Download weather data from Environment and Climate Change Canada

Downloads data from Environment and Climate Change Canada (ECCC) for one or more stations. For details and units, see the glossary vignette (vignette("glossary", package = "weathercan")) or the glossary online https://climate.weather.gc.ca/glossary_e.html.

Usage

weather_dl(
  station_ids,
  start = NULL,
  end = NULL,
  interval = "hour",
  months = NULL,
  trim = TRUE,
  trim_by_stn = FALSE,
  format = TRUE,
  string_as = NA,
  time_disp = "none",
  encoding = "UTF-8",
  list_col = FALSE
)

Arguments

station_ids: Numeric/Character. A vector containing the ID(s) of the station(s) you wish to download data from. See the stations data frame or the stations_search function to find IDs.
start: Date/Character. The start date of the data in YYYY-MM-DD format (applies to all stations_ids). Defaults to start of range.
end: Date/Character. The end date of the data in YYYY-MM-DD format (applies to all station_ids). Defaults to end of range.
interval: Character. Interval of the data, one of "hour", "day", "month".
months: Numeric vector. Can supply 1-12 to optionally filter the data to only specific months. For "hour" interval, this selectively downloads data by month so can speed up downloads. For intervals of "day" and "month" this only filters the data after full years or full data ranges have been downloaded.
trim: Logical. Trim missing values from the start and end of the weather dataframe. Only applies if format = TRUE
trim_by_stn: Logical. Data from different stations are generally padded with NAs to have the same date range. If this isn't desirable, use trim = TRUE and trim_by_stn = TRUE to trim NAs from the start and end of each station. trim_by_stn = FALSE (default), only the sides of the entire range are trimmed.
format: Logical. If TRUE, formats data for immediate use. If FALSE, returns data exactly as downloaded from Environment and Climate Change Canada. Useful for dealing with changes by Environment Canada to the format of data downloads.
string_as: Character. What value to replace character strings in a numeric measurement with. See Details.
time_disp: Character. Either "none" (default) or "UTC". See details.
encoding: Character. Text encoding for download.
list_col: Logical. Return data as nested data set? Defaults to FALSE. Only applies if format = TRUE

Value

A tibble with station ID, name and weather data.

Details

Data can be returned 'raw' (format = FALSE) or can be formatted. Formatting transforms dates/times to date/time class, renames columns, and converts data to numeric where possible. If character strings are contained in traditionally numeric fields (e.g., weather speed may have values such as "< 30"), they can be replaced with a character specified by string_as. The default is NA. Formatting also replaces data associated with certain flags with NA (M = Missing), if they are not already marked as NA.

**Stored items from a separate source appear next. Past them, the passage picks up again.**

Calculated properties

Formula; Symmetry; System; Theory; DOS within ~0.4 eV of EF [states/eV per atom]
Ca2Pd9Bi; P4/mmm; neutral Ca vacancy, 24-atom cell; DFT-r2SCAN; 0.722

Simulation summary

| crystal | space group | method | result |
|---|---|---|---|
| U2PaCs2S6 | C2/m, no. 12 | r²SCAN+rVV10 | average Bader charge of Cs 0.81 e; average Bader charge of Pa 2.16 e; average Bader charge of U 1.95 e; average Bader charge of S -1.28 e |
| PdNa2Te2 | Cmc2_1, no. 36 | r²SCAN+rVV10 | average Bader charge of Na 0.84 e; average Bader charge of Pd -0.29 e; average Bader charge of Te -0.70 e |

Simulation summary

| Formula | Symmetry | Theory | Theoretical band gap with spin-orbit coupling [eV] |
|---|---|---|---|
| Cd<sub>2</sub>Eu<sub>5</sub>Sb<sub>5</sub>F | Cmcm | r2SCAN+rVV10 | 0.00 |
| NiGdSb<sub>2</sub> | P4/nmm | DFT-r2SCAN | 0.00 |
| Sc2NiIr | Fm-3m | DFT-r2SCAN | 0.00 |
| CrInAuTe<sub>3</sub> | Cmcm | r2SCAN+rVV10 | 0.00 |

We ran GGA-PBE on RuIn3 (P4_2/mnm) and found that its magnetic moment per atom is 0.0 μB per atom.
When CaY2O4 (Cmcm) is calculated with r²SCAN, the magnetic moment per atom is 0.0 μB per atom.
We ran r²SCAN on MnAuSb (F-43m) and found that its magnetic moment per atom is 0.0 μB per atom.
When Ce3Si (Pm-3m) is calculated with GGA-PBE, the magnetic moment per atom is 0.5 μB per atom.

According to r2SCAN+rVV10, the band of the bend of CH bonded to two C and Hf (the 5th highest in wavenumber of 5 such; 3 modes per cell) at the reacting site before the step O-Hf(C5H5)(NMe2)2* → O-HfH(C5H5)(NMe2)* + MeN=CH2 (earlier: HfCp(NMe2)3 binds at O-H and loses NMe2 as HNMe2) on OH-terminated α-cristobalite SiO2(101) with 4.9 single Si-OH groups per nm² (cell covering 1.6 square nanometres) (remark: such values missed their lab check in r2SCAN+rVV10) has a harmonic wavenumber of the band's lowest mode of 807 cm-1 and a harmonic wavenumber of the band's highest mode of 827 cm-1.

According to r2SCAN+rVV10, the band of the bend of SiH bonded to three Si (4 modes per cell) at the reacting site before the step PH3(g) → PH2* + H* (at two bonded surface atoms (bare Si and bare Si)) on otherwise H-covered Si(110) (1.3 nm² cell) has a harmonic wavenumber of the band's lowest mode of 617 cm-1 and a harmonic wavenumber of the band's highest mode of 636 cm-1.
Simulation summary

We ran r2SCAN on O-site vacancy in the amorphous phase of InGaZnO4 (mean over O sites bonded to 1 In + 2 Ga) (remark: a learned potential made the glass; not checked against measurements) and found that its relative site energy versus the average O site (q = +2) is 0.25 eV.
{"compound": "TiWAlC", "space_group": "P-3m1", "method": "optB88-vdW", "energy of formation [eV/atom]": -0.4}
{"compound": "Zn2Cu2ZrSr", "space_group": "P-3m1", "method": "HSE", "energy of formation [eV/atom]": -0.2}
{"compound": "beta-Lu2Si2O7", "method": "r²SCAN+D3(BJ)", "energy of formation [eV/atom]": -3.5}
{"compound": "Cd4SSe2Te", "space_group": "I-4", "method": "LDA", "remark": "doubtful: it includes the strain energy of another functional's geometry", "energy of formation [eV/atom]": -0.5}
{"compound": "AuCaSrBa2", "space_group": "P4/mmm", "method": "r²SCAN+SOC", "energy of formation [eV/atom]": -0.3}
{"compound": "ZnHg2CdTe4", "space_group": "Amm2", "method": "LDA", "energy of formation [eV/atom]": -0.3}
{"compound": "Mg3Pd3In", "space_group": "R-3m", "method": "r²SCAN", "energy of formation [eV/atom]": -0.6}
{"compound": "GaCuCaBa", "space_group": "R3m", "method": "HSE", "energy of formation [eV/atom]": -0.2}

- SnPbCl₄ (#2): PBEsol static dielectric constant 25
- SrAg2Se2 (P-3m1): N12 (remark: doubtful) static dielectric constant 18
- RhAsSe (P213): r2SCAN+D3(BJ) static dielectric constant 22
- Mg₃ZnSeTe₃ (#8): r2SCAN static dielectric constant 8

Start and end date can be specified, but if not, it will default to the start and end date of the range (this could result in downloading a lot of data!).

For hourly data, timezones are always marked "UTC", but the actual times are either local time (default; time_disp = "none"), or UTC (time_disp = "UTC"). When time_disp = "none", times reflect the local time without daylight savings. This means that relative measures of time, such as "nighttime", "daytime", "dawn", and "dusk" are comparable among stations in different timezones. This is useful for comparing daily cycles. When time_disp = "UTC" the times are transformed into UTC timezone. Thus midnight in Kamloops would register as 08:00:00 (Pacific time is 8 hours behind UTC). This is useful for tracking weather events through time, but will result in odd 'daily' measures of weather (e.g., data collected in the afternoon on Sept 1 in Kamloops will be recorded as being collected on Sept 2 in UTC).

Files are downloaded from the url stored in getOption("weathercan.urls.weather"). To change this location use options(weathercan.urls.weather = "your_new_url").

Data is downloaded from ECCC as a series of files which are then bound together. Each file corresponds to a different month, or year, depending on the interval. Metadata (station name, lat, lon, elevation, etc.) is extracted from the start of the most recent file (i.e. most recent dates) for a given station. Note that important data (i.e. station name, lat, lon) is unlikely to change between files (i.e. dates), but some data may or may not be available depending on the date of the file (e.g., station operator was added as of April 1st 2018, so will be in all data which includes dates on or after April 2018).

Verbosity

Verbosity (how 'chatty' weathercan is) can be specified using the option weathercan.verbosity. Which takes "standard" (default), "quiet" (suppress all messages including those regarding missing data, etc.), or "verbose" (extra progress messages).

Examples

if (FALSE) { # check_eccc()

kam <- weather_dl(station_ids = 51423,
                  start = "2016-01-01", end = "2016-02-15")

stations_search("Kamloops A$", interval = "hour")
stations_search("Prince George Airport", interval = "hour")

kam.pg <- weather_dl(station_ids = c(48248, 51423),
                     start = "2016-01-01", end = "2016-02-15")

library(ggplot2)

ggplot(data = kam.pg, aes(x = time, y = temp,
                          group = station_name,
                          colour = station_name)) +
       geom_line()

# Download only January and December
kam <- weather_dl(
  station_ids = 51423,
  start = "2016-01-01",
  end = "2018-02-15",
  months = c(1, 10)
)
}